Even A “Do Nothing” Foreign Policy Eventually Can Be Right

August 1st, 2014
By James ZumwaltIf a U.S. President embraces a “Do Nothing” foreign policy long enough, inaction might eventually prove to be the right course. It has only taken five years and close to 200 rounds of golf in office for President Obama to do it, but his inaction in Iraq to date following significant ISIS ground gains could prove to be right.

However, with that said, it now looks like he is on the brink of screwing up his one shot at a limited foreign policy success by taking action.

A number of factors are at play in determining what the right policy is for Iraq.

Obama supporters still eager to blame former President George W. Bush for today’s mess in Iraq base their justification on the 2003 invasion to stop a non-existent weapons of mass destruction (WMDs) program.

But such critics fail to appreciate an admission by the head of Iraq’s Atomic Energy Commission. In a 2004 editorial, he wrote that Saddam Hussein believed he did have a WMD capability and did everything he could to project that image to threaten Iran. And, he said, Iraq did have the capability to jumpstart such a program quickly. If it walks like a duck, quacks like a duck and looks like a duck, it is supposed to be a duck…but it wasn’t.

Saddam defiantly played the role of having WMDs while doing nothing to convince the West otherwise. U.S. intelligence and President Bush cannot be faulted, therefore, for believing Iraq possessed them.

But, forgetting the “blame Bush” game and focusing now on what actions should or should not be taken in Iraq, the following considerations should be weighed:

It is impossible to project how events in Iraq will play out in the months ahead due to numerous diverse interests involved including: ISIS Sunni militants, the Shiite-dominated Iraqi government led by Prime Minister Nouri al-Maliki, the Sunni tribes supporting ISIS (not as fundamentalists but as opponents of the Shiite/Maliki government), the Kurds and the Shiite-dominated Iranian government. If one factors in that an ISIS victory could well trigger another Sunni tribe awakening as occurred when they initially supported, and then opposed, al-Qaeda in Iraq, there is a great deal of uncertainty as to what the future holds.

It became clear, after U.S. forces withdrew from Iraq in 2011 and Maliki was “Saddamized,”-i.e., the process by which one dictator is replaced with another-he was becoming Iran’s man in Baghdad. The tea leaves were all there to be read: posters of Iran’s Supreme Leader Ali Khomenei were plastered throughout Iraq; Iran’s Quds Force commander, Major General Qasem Soleimani, who had unsuccessfully spent eight years during Iran’s 1981-1988 war with Iraq to fight his way into Baghdad, now enjoys free movement throughout the country; etc. It was clear despite America’s hard-fought efforts to give Iraq the gift of a democracy, it was not to be as Maliki’s allegiance was to the Iranian mullahs and making Iraq their proxy state.
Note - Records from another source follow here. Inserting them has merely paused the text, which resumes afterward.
# Approximate values from a learned model (not first-principles results)

Task: estimate the ML model of the study of a defect (r2SCAN, against HSE06's band edges) result for a substitutional chlorine impurity at the oxygen site (ClO) in tungstia (space group #62) (remark: further charges may be stable).
Answer: defect formation energy E_f (EF at midgap, most favorable chemical potentials) -0.01 eV

Task: estimate the ML-r2SCAN+rVV10 with HSE06 band edges result for hydrogen at an interstitial site (H(i)) in TiSnO3 (space group #11) (in the growth that favours it most) (remark: further charges may be stable).
Answer: ΔHf (EF = E_VBM + Eg/2) 1.10 eV

Q: What does an ML model of the study of a defect (r2SCAN, against HSE06's band edges) give for hydrogen at an interstitial site (H(i)) in BaSn3O4 (space group #190) (remark: further charges may be stable)?
A: The defect formation energy E_f (EF at midgap, most favorable chemical potentials) is 1.34 eV.

Q: What does an ML model of the study of a defect (r2SCAN+rVV10, against HSE06's band edges, with one trapped carrier's self-interaction removed) give for a substitutional germanium impurity at the strontium site (GeSr) in BaSr5Te6 (space group #12) (remark: further charges may be stable)?
A: The defect formation energy E_f (EF at midgap, most favorable chemical potentials) is 1.34 eV.

Q: What does an ML model of the study of a defect (r2SCAN+rVV10, against HSE06's band edges) give for hydrogen at an interstitial site (H(i)) in MgHg2Se3 (space group #44) (remark: further charges may be stable)?
A: The defect formation energy E_f (EF at midgap, most favorable chemical potentials) is 0.91 eV.

Task: estimate the ML-r2SCAN+rVV10 with HSE06 band edges result for a substitutional nitrogen impurity at the sulfur site (NS) in CsTmS2 (space group #166) (in the growth that favours it most) (remark: further charges may be stable).
Answer: ΔHf (EF = E_VBM + Eg/2) 1.83 eV

Task: estimate the ML-r2SCAN with HSE06 band edges result for a substitutional germanium impurity at the boron site (GeB) in boron nitride (space group #186) (in the growth that favours it most) (remark: further charges may be stable).
Answer: ΔHf (EF = E_VBM + Eg/2) 5.55 eV

Task: estimate the ML-r2SCAN with HSE06 band edges result for S on N's site in Ba6Bi2PN (space group P21/c) (in the growth that favours it most) (remark: further charges may be stable).
Answer: ΔHf (EF = E_VBM + Eg/2) 0.31 eV

Q: What does ML-r2SCAN with HSE06 band edges give for a substitutional nitrogen impurity at the oxygen site (NO) in TeSeO4 (space group #9) (in the growth that favours it most) (remark: further charges may be stable)?
A: The ΔHf (EF = E_VBM + Eg/2) is 3.00 eV.

Task: estimate the ML-r2SCAN with HSE06 band edges result for hydrogen at an interstitial site (H(i)) in triclinic magnesium pyrovanadate (in the growth that favours it most) (remark: further charges may be stable).
Answer: ΔHf (EF = E_VBM + Eg/2) -0.21 eV

Task: estimate the ML model of the study of a defect (r2SCAN, against HSE06's band edges) result for a substitutional arsenic impurity at the germanium site (AsGe) in magnesium metagermanate (space group #63) (remark: further charges may be stable).
Answer: defect formation energy E_f (EF at midgap, most favorable chemical potentials) 0.35 eV

Task: estimate the ML-r2SCAN with HSE06 band edges result for silver on the mercury site (AgHg) in AgHg2GaS4 (space group #121) (in the growth that favours it most) (remark: further charges may be stable).
Answer: ΔHf (EF = E_VBM + Eg/2) 0.40 eV

Q: What does ML-r2SCAN with HSE06 band edges give for a substitutional lanthanum impurity at the calcium site (LaCa) in orthorhombic perovskite calcium hafnium sulfide (in the growth that favours it most) (remark: further charges may be stable)?
A: The ΔHf (EF = E_VBM + Eg/2) is -0.95 eV.

Task: estimate the ML-r2SCAN+rVV10 with HSE06 band edges result for an arsenic vacancy defect (VAs) in Sr3Al2As4 (space group #15) (in the growth that favours it most) (remark: further charges may be stable).
Answer: ΔHf (EF = E_VBM + Eg/2) 1.74 eV

Q: What does ML-r2SCAN with HSE06 band edges give for Sb on Ge's site in Ge7Si25 (space group P1) (in the growth that favours it most) (remark: further charges may be stable)?
A: The ΔHf (EF = E_VBM + Eg/2) is 0.66 eV.

Q: What does ML-r2SCAN with HSE06 band edges give for Au on Si's site in Zn2SiO4 (space group Pnma) (in the growth that favours it most) (remark: further charges may be stable)?
A: The ΔHf (EF = E_VBM + Eg/2) is 5.12 eV.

It has been suggested by some critics that the U.S., having “brung” Maliki to the leadership dance years ago, should act to keep him in power-which would provide the U.S. and Iran with a mutually desirable goal to achieve.

It is not in the best interests of the U.S. to see any party adhering to Islam’s most extremist views evolve as a power player in Iraq. Yet, such views are represented on the Sunni side by ISIS and on the Shia side by Iran. Both are adamantly anti-U.S.; both thrive on terrorism-the former as an organizational sponsor thereof and the latter as the leading state supporter of terrorism.

In its July 22, 2004 “Final Report of the National Commission on Terrorist Attacks Upon the United States,” the 9-11 Commission emphasized a key lesson was, “‘No sanctuaries’ for terrorist groups. Geographic sanctuaries (like pre-9/11 Afghanistan) enable terrorist groups to gather, indoctrinate, and train recruits, and they offer breathing space in which to develop complex plots (like the 9/11 attacks).” In a follow-up study on the tenth anniversary of that report, the Commission noted, “ISIS now controls vast swaths of territory in Iraq and Syria, creating a massive terrorist sanctuary…That nightmare scenario may now be coming to pass” as gains by ISIS have caused the group to ramp up recruiting efforts to send combat-hardened jihadists to the U.S.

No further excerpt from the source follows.